Strategy
DBS Sets Eyes On Expanding UK Operations

The Singapore-headquartered bank is to use its recently-acquired licence in the UK to ramp up its wealth business operations in the country.
DBS intends to use a
recently-acquired UK licence to quadruple the size of its small
London wealth management operation, a move that implies an
endorsement of the country in the wake of Brexit, a media report,
later confirmed by the bank to this news service, said.
The Singapore-headquartered lender recently secured a securities
licence and said it was now looking at adding staff in London as
part of growth plans focused on the greater China market.
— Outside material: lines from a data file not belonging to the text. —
Calculated properties

formula & space group & case & experimental value & method & remark & E$_{vac}$ − E$_{VBM}$ [eV] \\
\hline
boron nitride & P$\bar{6}$m2 & sheet, 3-layer & - & PBEsol & - & 5.85 \\
alpha-NaS & P-62m & (10-10) surface, 17.7 Å film & - & HSE06 & - & 4.43 \\
PtHfSSe$_3$ & Pm & sheet, layer count 1 & - & PBE+D3(BJ) & doubtful & 5.33 \\
GaAl2Sb3 & P3m1 & (11-20) surface, 10.9 Å film & - & HSE06 & - & 5.12 \\
ordered Zr$_{0.5}$Ti$_{0.5}$O$_2$ & Pmn2$_1$ & (100) facet, 7.8 Å slab & - & PBEsol & - & 7.37 \\
Cd$_2$BeSSe$_2$ & Imm2 & (010) facet, 18.4 Å slab & - & PBE & - & 5.41 \\
orthorhombic stannous sulfide & Pnma & sheet, 3-layer & SnS (Pnma): ionisation energy = 4.71 eV (single crystal, 300 K, XPS) & r2SCAN+rVV10 & - & 4.57 \\
boron monoarsenide & Fmm2 & sheet, 3-layer & - & LDA & - & 4.85 \\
We ran BEEF-vdW on HfTiSe2Te2 (P-3m1) and found that its single-crystal elastic constant C33 is 21.48 GPa, its single-crystal elastic constant C44 is 8.50 GPa and its ν_H is 0.187. When La1 Sc1 Si1 (I4/mmm) is calculated with r2SCAN, the single-crystal elastic constant C33 is 126.9 GPa, the single-crystal elastic constant C44 is 14.35 GPa, the ν_H is 0.309, the polycrystalline longitudinal elastic wave velocity v_l is 4.680 km/s, the transverse acoustic velocity v_T in polycrystalline form is 2.462 km/s and the Debye characteristic temperature from elastic data is 278.4 K. When La1 Mg2 Sr1 (P4/mmm) is calculated with vdW-DF3-opt2, the single-crystal elastic constant C33 is 43.00 GPa, the single-crystal elastic constant C44 is 25.83 GPa and the ν_H is 0.237. When Cd1 H6 Pt1 (R-3) is calculated with HSE06, the single-crystal elastic constant C33 is 78.87 GPa, the single-crystal elastic constant C44 is 12.93 GPa, the ν_H is 0.268, the polycrystalline longitudinal elastic wave velocity v_l is 2.632 km/s, the transverse acoustic velocity v_T in polycrystalline form is 1.483 km/s and the Debye characteristic temperature from elastic data is 232.1 K. When Ba1 Cu1 Sr1 Zn1 (R3m) is calculated with PBEsol, the single-crystal elastic constant C33 is 23.08 GPa, the single-crystal elastic constant C44 is 5.93 GPa, the Drude ħω_p (rms average over x, y and z) is 3.673 eV, the basal-plane Drude plasma energy ħω_p is 3.908 eV, the ħω_p,c is 3.150 eV and the bulk resistivity × MFP, directional mean is 17.82 10⁻¹⁶ Ω m². When Cs1 F3 K2 (P-3m1) is calculated with N12, the single-crystal elastic constant C33 is 44.57 GPa, the single-crystal elastic constant C44 is 17.58 GPa, the ν_H is 0.273, the polycrystalline longitudinal elastic wave velocity v_l is 3.709 km/s, the transverse acoustic velocity v_T in polycrystalline form is 2.073 km/s and the Debye characteristic temperature from elastic data is 247.6 K. We ran HISS on Ag1 Cu1 Si1 Te4 Zn1 (I-4) and found that its single-crystal elastic constant C33 is 72.55 GPa, its single-crystal elastic constant C44 is 30.95 GPa, its maximum phonon frequency at Γ (simulation cell) is 355.9 cm⁻¹, its ν_H is 0.303, its polycrystalline longitudinal elastic wave velocity v_l is 3.779 km/s and its transverse acoustic velocity v_T in polycrystalline form is 2.008 km/s. When Ba1 Cu2 N1 Si2 (I4/mmm) is calculated with vdW-DF3-opt2, the single-crystal elastic constant C33 is 221.9 GPa, the single-crystal elastic constant C44 is 40.97 GPa, the ν_H is 0.295, the polycrystalline longitudinal elastic wave velocity v_l is 5.409 km/s, the transverse acoustic velocity v_T in polycrystalline form is 2.914 km/s and the Debye characteristic temperature from elastic data is 380.4 K. When SrAgF4 (I4/mcm) is calculated with PBEsol, the single-crystal elastic constant C33 is 110.2 GPa, the single-crystal elastic constant C44 is 23.56 GPa, the ν_H is 0.343, the polycrystalline longitudinal elastic wave velocity v_l is 4.412 km/s, the transverse acoustic velocity v_T in polycrystalline form is 2.155 km/s and the Debye characteristic temperature from elastic data is 290.4 K. When Sc4HfCu (P4/mmm) is calculated with PBEsol, the single-crystal elastic constant C33 is 108.3 GPa, the single-crystal elastic constant C44 is 46.34 GPa, the Drude ħω_p (rms average over x, y and z) is 2.890 eV, the basal-plane Drude plasma energy ħω_p is 3.197 eV, the ħω_p,c is 2.151 eV and the bulk resistivity × MFP, directional mean is 13.87 10⁻¹⁶ Ω m². When Ga1 La1 Zn3 (I4mm) is calculated with PBEsol, the single-crystal elastic constant C33 is 119.0 GPa, the single-crystal elastic constant C44 is 56.65 GPa, the Drude ħω_p (rms average over x, y and z) is 5.236 eV, the basal-plane Drude plasma energy ħω_p is 5.127 eV, the ħω_p,c is 5.447 eV and the bulk resistivity × MFP, directional mean is 13.39 10⁻¹⁶ Ω m². We ran r2SCAN on Rb3AsO4 (rubidium arsenate) (P63) and found that its single-crystal elastic constant C33 is 17.38 GPa, its single-crystal elastic constant C44 is 6.92 GPa, its ν_H is 0.349, its polycrystalline longitudinal elastic wave velocity v_l is 1.980 km/s, its transverse acoustic velocity v_T in polycrystalline form is 0.954 km/s and its Debye characteristic temperature from elastic data is 107.4 K. We ran HSE06 on Au1 Rh1 Sc2 (P4/mmm) and found that its single-crystal elastic constant C33 is 157.3 GPa, its single-crystal elastic constant C44 is 56.56 GPa, its ν_H is 0.330, its polycrystalline longitudinal elastic wave velocity v_l is 4.623 km/s, its transverse acoustic velocity v_T in polycrystalline form is 2.330 km/s and its Debye characteristic temperature from elastic data is 296.6 K. When Zn3MoN4 (I-42m) is calculated with HISS, the single-crystal elastic constant C33 is 229.8 GPa, the single-crystal elastic constant C44 is 98.10 GPa, the ν_H is 0.309, the polycrystalline longitudinal elastic wave velocity v_l is 6.668 km/s, the transverse acoustic velocity v_T in polycrystalline form is 3.505 km/s and the Debye characteristic temperature from elastic data is 510.3 K. When Ag2 Ca1 Sn3 (P6/mmm) is calculated with PBEsol, the single-crystal elastic constant C33 is 125.5 GPa, the single-crystal elastic constant C44 is 5.98 GPa, the ν_H is 0.433, the polycrystalline longitudinal elastic wave velocity v_l is 3.178 km/s, the transverse acoustic velocity v_T in polycrystalline form is 1.089 km/s and the Debye characteristic temperature from elastic data is 125.8 K. We ran PBEsol on NbMo5Pt2 (P-4m2) and found that its single-crystal elastic constant C33 is 489.2 GPa, its single-crystal elastic constant C44 is 65.51 GPa, its ν_H is 0.340, its polycrystalline longitudinal elastic wave velocity v_l is 5.619 km/s, its transverse acoustic velocity v_T in polycrystalline form is 2.769 km/s and its Debye characteristic temperature from elastic data is 371.3 K. When ZnAl2HfN4 (I-42m) is calculated with BEEF-vdW, the single-crystal elastic constant C33 is 253.5 GPa, the single-crystal elastic constant C44 is 97.66 GPa, the ν_H is 0.303, the polycrystalline longitudinal elastic wave velocity v_l is 6.648 km/s, the transverse acoustic velocity v_T in polycrystalline form is 3.533 km/s and the Debye characteristic temperature from elastic data is 510.9 K. When HfGeO4 (hafnium germanate) (I41/amd) is calculated with PBEsol, the single-crystal elastic constant C33 is 463.9 GPa, the single-crystal elastic constant C44 is 92.22 GPa, the maximum phonon frequency at Γ (simulation cell) is 896.9 cm⁻¹, the ν_H is 0.315, the polycrystalline longitudinal elastic wave velocity v_l is 6.686 km/s and the transverse acoustic velocity v_T in polycrystalline form is 3.475 km/s. When In4 Rh3 (R-3m) is calculated with PBEsol, the single-crystal elastic constant C33 is 222.1 GPa, the single-crystal elastic constant C44 is 47.77 GPa, the ν_H is 0.328, the polycrystalline longitudinal elastic wave velocity v_l is 4.601 km/s, the transverse acoustic velocity v_T in polycrystalline form is 2.326 km/s and the Debye characteristic temperature from elastic data is 296.2 K. We ran PBEsol on B1 Te1 Zr2 (P63/mmc) and found that its single-crystal elastic constant C33 is 244.4 GPa, its single-crystal elastic constant C44 is 118.1 GPa, its ν_H is 0.229, its polycrystalline longitudinal elastic wave velocity v_l is 5.809 km/s, its transverse acoustic velocity v_T in polycrystalline form is 3.444 km/s and its Debye characteristic temperature from elastic data is 427.8 K. We ran PBEsol on Mo1 Pd3 Se5 (R3) and found that its single-crystal elastic constant C33 is 123.8 GPa, its single-crystal elastic constant C44 is 8.06 GPa, its ν_H is 0.414, its polycrystalline longitudinal elastic wave velocity v_l is 3.801 km/s, its transverse acoustic velocity v_T in polycrystalline form is 1.457 km/s and its Debye characteristic temperature from elastic data is 186.8 K. We ran PBEsol on Ag1 Au1 Ba2 P2 (P-6m2) and found that its single-crystal elastic constant C33 is 82.88 GPa, its single-crystal elastic constant C44 is 33.33 GPa, its ν_H is 0.259, its polycrystalline longitudinal elastic wave velocity v_l is 3.954 km/s, its transverse acoustic velocity v_T in polycrystalline form is 2.257 km/s and its Debye characteristic temperature from elastic data is 255.7 K. When Li1 Na1 S1 (P4/nmm) is calculated with PBEsol, the single-crystal elastic constant C33 is 65.84 GPa, the single-crystal elastic constant C44 is 25.04 GPa, the ν_H is 0.226, the polycrystalline longitudinal elastic wave velocity v_l is 5.965 km/s, the transverse acoustic velocity v_T in polycrystalline form is 3.548 km/s and the Debye characteristic temperature from elastic data is 452.8 K. We ran PBEsol on Ag1 Ga2 Li1 S4 (I-42m) and found that its single-crystal elastic constant C33 is 82.11 GPa, its single-crystal elastic constant C44 is 26.05 GPa, its ν_H is 0.329, its polycrystalline longitudinal elastic wave velocity v_l is 4.781 km/s, its transverse acoustic velocity v_T in polycrystalline form is 2.412 km/s and its Debye characteristic temperature from elastic data is 295.8 K. When Zr2V3Ir (R-3m) is calculated with PBEsol, the single-crystal elastic constant C33 is 302.4 GPa, the single-crystal elastic constant C44 is 77.85 GPa, the ν_H is 0.338, the polycrystalline longitudinal elastic wave velocity v_l is 5.594 km/s, the transverse acoustic velocity v_T in polycrystalline form is 2.768 km/s and the Debye characteristic temperature from elastic data is 366.4 K. We ran PBEsol on CaMg2Pt3 (P4/mmm) and found that its single-crystal elastic constant C33 is 173.4 GPa, its single-crystal elastic constant C44 is 64.39 GPa, its ν_H is 0.309, its polycrystalline longitudinal elastic wave velocity v_l is 4.074 km/s, its transverse acoustic velocity v_T in polycrystalline form is 2.143 km/s and its Debye characteristic temperature from elastic data is 279.2 K. When Co2 Ge1 La1 Si1 (I4mm) is calculated with PBEsol, the single-crystal elastic constant C33 is 153.8 GPa, the single-crystal elastic constant C44 is 99.98 GPa, the ν_H is 0.258, the polycrystalline longitudinal elastic wave velocity v_l is 5.532 km/s, the transverse acoustic velocity v_T in polycrystalline form is 3.161 km/s and the Debye characteristic temperature from elastic data is 414.6 K. When La2RuCuC (P4/mmm) is calculated with PBEsol, the single-crystal elastic constant C33 is 354.3 GPa, the single-crystal elastic constant C44 is 14.32 GPa, the Drude ħω_p (rms average over x, y and z) is 4.343 eV, the basal-plane Drude plasma energy ħω_p is 3.772 eV, the ħω_p,c is 5.303 eV and the bulk resistivity × MFP, directional mean is 14.75 10⁻¹⁶ Ω m². We ran PBEsol on Co3 Mo1 Ru3 Ti1 (P4mm) and found that its single-crystal elastic constant C33 is 387.9 GPa, its single-crystal elastic constant C44 is 178.9 GPa, its ν_H is 0.295, its polycrystalline longitudinal elastic wave velocity v_l is 6.622 km/s, its transverse acoustic velocity v_T in polycrystalline form is 3.570 km/s and its Debye characteristic temperature from elastic data is 511.5 K. We ran HSE06 on Bi1 Br6 K1 Sr1 (P312) and found that its single-crystal elastic constant C33 is 9.71 GPa, its single-crystal elastic constant C44 is 4.16 GPa, its ν_H is 0.322, its polycrystalline longitudinal elastic wave velocity v_l is 2.082 km/s, its transverse acoustic velocity v_T in polycrystalline form is 1.066 km/s and its Debye characteristic temperature from elastic data is 103.3 K. When Ba1 Hg3 La2 (P4/mmm) is calculated with PBEsol, the single-crystal elastic constant C33 is 64.40 GPa, the single-crystal elastic constant C44 is 23.19 GPa, the ν_H is 0.323, the polycrystalline longitudinal elastic wave velocity v_l is 2.720 km/s, the transverse acoustic velocity v_T in polycrystalline form is 1.390 km/s and the Debye characteristic temperature from elastic data is 148.9 K. We ran HSE06+D3(BJ) on Se1 Te5 Zr3 (R3) and found that its single-crystal elastic constant C33 is 65.57 GPa, its single-crystal elastic constant C44 is 27.55 GPa and its ν_H is 0.174.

“It’s cheaper to get talent and set up base, and I believe in the
long term prospects of London,” Tan Su Shan, head of wealth
management at DBS, was quoted by the Financial Times as
saying in an interview. “You can’t unwind the fact that it’s
a great city,” she said.
The London base, home to three relationship managers following
last June’s Brexit vote, initially offered a global service for
wealthy Asian clients, Tan was quoted as saying.
However, the bank is shifting to managing money in the UK and it
intends to bring in three new RMs in London this year, doubling
headcount again in 2018, the report said. It quoted Tan as saying
that an attraction has been depreciation to sterling, making the
UK more appealing to Asian investors.
DBS later confirmed the report to this publication, adding: "We
are targeting a total headcount of six by this year, and hope to
double by next year. They are reporting into Rob Ioannou, head of
international at DBS Private Bank."
Such expansion also highlights how Singapore-based banks, facing
some headwinds in their home region, such as from the Indonesia
tax amnesty, have had to adjust, including seeking new markets
further afield. Tan said in the FT interview that DBS,
which has an onshore presence in Indonesia, has had to “raise its
game” in that country.
DBS has been one of the acquirers of private banking assets from
European and other non-domestic players in Asia. Last year, it
bought private banking assets from ANZ, and in 2014, agreed to
buy Asian private banking operations of Societe Generale.
Among recent developments, DBS announced high-level changes to
its digital banking operations. The lender's regional head of
eBusiness, Sandeep Lal, was recently concurrently appointed as
group head of digital bank. He will continue to report to Pearlyn
Phau, deputy group head of consumer banking and wealth
management. Lal joined DBS in 2008, and has more than 30 years of
experience in the banking and digital payments space.